The State of Utah has recently seen two popular incumbents dumped at their party conventions without the public having a vote. Governor Walker was wise, experienced, and beloved. Senator Bennett was a ranking Senator who was respected and effective.
Utah's unique caucus system tends to attract few people, with strong political opinions. Delegates are elected at neighborhood caucuses (meetings), who then go to the party conventions which choose who goes on the ballot which the public gets to vote on. This system is easily manipulated by a few people, usually the top of the party. Although the Republicans saw that control swept up by a surprise Tea Party invasion in 2010.
For example, about 50 delegates from the neighborhood caucuses choose a candidate for the House of Representatives of Utah. Not all the delegates are ever simply citizens better informed and more dedicated than the average voter. Many of the delegates are party officers or incumbents or former office holders appointed to be delegates by the party leaders and not even elected by the caucuses. Incumbents at the top of the parties have already been phoning former delegates to determine who they will support in 2012
and accordingly encourage them to turn out again for the caucuses next spring--or not. And for the few weeks between being elected a delegate at a caucus and the vote in conventions, the delegates are wined and dined and lobbied by the politicians!

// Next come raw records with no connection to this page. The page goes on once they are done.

A fitted model's guesses for materials that may not exist (not first-principles results)

ML-r²SCAN+rVV10 run on Ag2AsRbS4 (I222) finished: electron effective mass for density of states calculations = 0.47 mₑ
ML-r²SCAN+U+rVV10 shifted to the HSE06 gap run on Cl9Cs3Fe2 (P63/mmc) finished: real part of the refractive index for E ∥ c at 589 nm = 1.90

Output of a DFT surrogate for materials that may not exist:

interface of LaScO3 with SrZrxHf1−xO3 (x = 0.75), strained to SrTiO3 (001) by an ML model of a dielectric-dependent hybrid + SOC (remark: this method failed a lab check) => hole barrier from the first layer into the second 0.56 eV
Task: estimate the ML-DFT (r2SCAN) result for a (10-16)-oriented surface of Ti2GaC (P6_3/mmc, hexagonal).
Answer: surface energy 2.27 J/m2

Task: estimate the ML-DFT (r2SCAN) result for a (01-1)-oriented surface of Hf7ZrO16 (P1, triclinic).
Answer: surface energy 1.48 J/m2

Task: estimate the ML-DFT (r2SCAN) result for a (11-20)-oriented surface of La3Y4Zn2Ir2Pd (P3m1, trigonal).
Answer: surface energy 1.01 J/m2

Task: estimate the ML-DFT (r2SCAN) result for a (10-11)-oriented surface of SrNb11B24 (R-3m, rhombohedral).
Answer: surface energy 2.68 J/m2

A fitted model's guesses for materials that may not exist

ML-r²SCAN+rVV10 run on Ag2SbTeSe2 (010) surface (space group Cmc2_1, No. 36) finished: surface energy = 0.28 J/m²
ML-r2SCAN meta-GGA run on Nb6Al18Ag2W9 (01-18) surface (space group R-3m, No. 166) finished: surface energy = 2.10 J/m²
ML-r2SCAN meta-GGA run on Sc6Ge2PTe3 (111) surface (space group C2/m, No. 12) finished: surface energy = 0.74 J/m²
ML-r²SCAN+rVV10 run on C6H11NO4 (001) surface (space group C2, No. 5) finished: surface energy = 0.19 J/m²
ML-r²SCAN+rVV10 run on Ru3Pd2 (space group R-3m), (0001) surface finished: surface energy = 1.60 J/m²
ML-r2SCAN meta-GGA run on NaNi8Al6Bi2 (112) surface (space group P4/mmm, No. 123) finished: surface energy = 1.04 J/m²
ML-r2SCAN meta-GGA run on BaTeO4 (10-1) surface (space group P2_1/c, No. 14) finished: surface energy = 0.58 J/m²
ML-r2SCAN meta-GGA run on Ga2SeS2 (010) surface (space group Cc, No. 9) finished: surface energy = 0.46 J/m²
ML-r2SCAN meta-GGA run on Ca8Hf3Ta4O24 (001) surface (space group I4/mmm, No. 139) finished: surface energy = 1.18 J/m²
ML-r2SCAN meta-GGA run on Ti4Zn3Cu5Au8 (101) surface (space group P4/mmm, No. 123) finished: surface energy = 1.45 J/m²
ML-r2SCAN meta-GGA run on YBi5Si3MoO18 (space group P1), (01-1) surface finished: surface energy = 0.69 J/m²
ML-r2SCAN meta-GGA run on ordered Zr0.5Ti0.5Nb (001) surface (space group P4mm, No. 99) finished: surface energy = 1.64 J/m²
ML-r2SCAN meta-GGA run on AcSnLa (151) surface (space group Cmmm, No. 65) finished: surface energy = 0.78 J/m²
ML-r2SCAN meta-GGA run on GaP (space group P63mc), (10-13) surface finished: surface energy = 1.02 J/m²
ML-r²SCAN+rVV10 run on AuCuSnGaTe4 (110) surface (space group I-4, No. 82) finished: surface energy = 0.37 J/m²
ML-r2SCAN meta-GGA run on AlN (100) surface (space group F-43m, No. 216) finished: surface energy = 3.23 J/m²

Approximate values from a learned model for real and hypothetical materials (not first-principles results)

According to ML-DFT-r2SCAN, Zn2Ru2ScC [P4/mmm] has an elastic modulus of 229 GPa.
At the ML-r2SCAN+D4 level, BiGaCdSe [P63mc] shows an elastic modulus of 55 GPa.
According to ML-DFT-r2SCAN, GaPt5Ni2 [Pbam] has an elastic modulus of 208 GPa.
At the ML-DFT-r2SCAN level, PdYGe3 [Cmmm] shows an elastic modulus of 128 GPa.
At the ML-DFT-r2SCAN level, Si38VN39 [P31m] shows an elastic modulus of 280 GPa.
According to ML-DFT-r2SCAN, InYF6 [Fm-3m] has an elastic modulus of 88 GPa.
At the ML-DFT-r2SCAN level, SiNb6Se8 [P-3] shows an elastic modulus of 143 GPa.
At the ML-DFT-r2SCAN level, Co4Sr5N5 [I4/mmm] shows an elastic modulus of 102 GPa.
At the ML-DFT-r2SCAN level, ScTi2HfN [P21/c] shows an elastic modulus of 181 GPa.
At the ML-DFT-r2SCAN level, LiAsWO6 [P-421m] shows an elastic modulus of 211 GPa.
According to ML-r2SCAN+rVV10, Li6CuGe2Te9 [I-42m] has an elastic modulus of 23.5 GPa.
At the ML-DFT-PBEsol level, Tc9PaPr2SrN7 [P63/mmc] shows an elastic modulus of 264 GPa.
According to ML-r2SCAN+U, Zn4Ca5Sb6O24 [I4122] has an elastic modulus of 161 GPa.
At the ML-r2SCAN+U level, Sr4Co3O10B [Amm2] shows an elastic modulus of 163 GPa.
According to ML-r2SCAN+rVV10, MoLi3N3 [Cc] has an elastic modulus of 119 GPa.
According to ML-DFT-r2SCAN, Sr2CsO4 [Fd-3m] has an elastic modulus of 56 GPa.
At the ML-DFT-r2SCAN level, Pb4TaLi2RbO12 [C2] shows an elastic modulus of 80 GPa.
At the ML-DFT-r2SCAN level, BiGaSr6 [P4/mmm] shows an elastic modulus of 33.8 GPa.
At the ML-r2SCAN+rVV10 level, NiHf20CsTe8 [Pm] shows an elastic modulus of 75 GPa.
At the ML-r2SCAN+rVV10 level, CaHgSn2S4 [P-3] shows an elastic modulus of 36.0 GPa.
At the ML-DFT-r2SCAN level, Y4P2S3 [Pnnm] shows an elastic modulus of 115 GPa.
According to ML-DFT-PBEsol, GaNi6Y12 [Im-3] has an elastic modulus of 71 GPa.
According to ML-DFT-r2SCAN, Ru2NbTaLa [I-4m2] has an elastic modulus of 89 GPa.
At the ML-DFT-r2SCAN level, Al7Ca3Si5 [P31m] shows an elastic modulus of 98 GPa.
# Properties predicted by machine learning

| Compound | Space group | System | Method | Isotopically pure lattice thermal conductivity [W/(m K)] |
|---|---|---|---|---|
| Ba2AlSbTe5 | Cmc2_1 | at a temperature of 300 K | ML-r2SCAN+rVV10 | 0.9 |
Task: estimate the ML-r2SCAN result for Ba3AgN (Pm-3m).
Answer: plasmonic quality −ε1/ε2 at 633 nm 0.0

ML estimates for known or invented materials:

Q: What does ML-r2SCAN and r2SCAN+rVV10 give for Cl1 O1 P1 in P2_1, #4?
A: The εs is 4.46.

Q: What does ML-PBEsol+U give for Cd1 O3 Ti1 in Pc, #7?
A: The εs is 65.2.

Task: estimate the ML-r²SCAN result for Ba1 F1 Sc1 Te2 in P-1, #2.
Answer: εs 17.0

Task: estimate the ML-r2SCAN and r2SCAN+rVV10 result for Be1 Rb1 Sb1 in P4/nmm, #129.
Answer: εs 10.2

Task: estimate the ML-r2SCAN+U and HSE06 result for Cr2 F17 O3 V3 in Cc, #9.
Answer: εs 7.1

Task: estimate the ML-r²SCAN result for S1 Si1 Sr3 in Pnma, #62.
Answer: εs 21.8

Q: What does ML-r2SCAN+rVV10 and HSE06 give for Na4P2Se6 in Cmce?
A: The εs is 7.7.

Task: estimate the ML-r²SCAN result for C8 N8 Ni2 W1 in I4/mcm, #140.
Answer: εs 3.81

This is not the place to support individual candidates or pursue the possibilities for cronyism or corruption in the existing system. This is about reforming the system to give the voters more choices, more say. Particularly in Utah with its veto proof super Republican majority in the legislature and another strong Democratic voting block in Salt Lake City, most elections are over when the caucus delegates at the party convention chooses its candidate. But that candidate may not be in step with the people.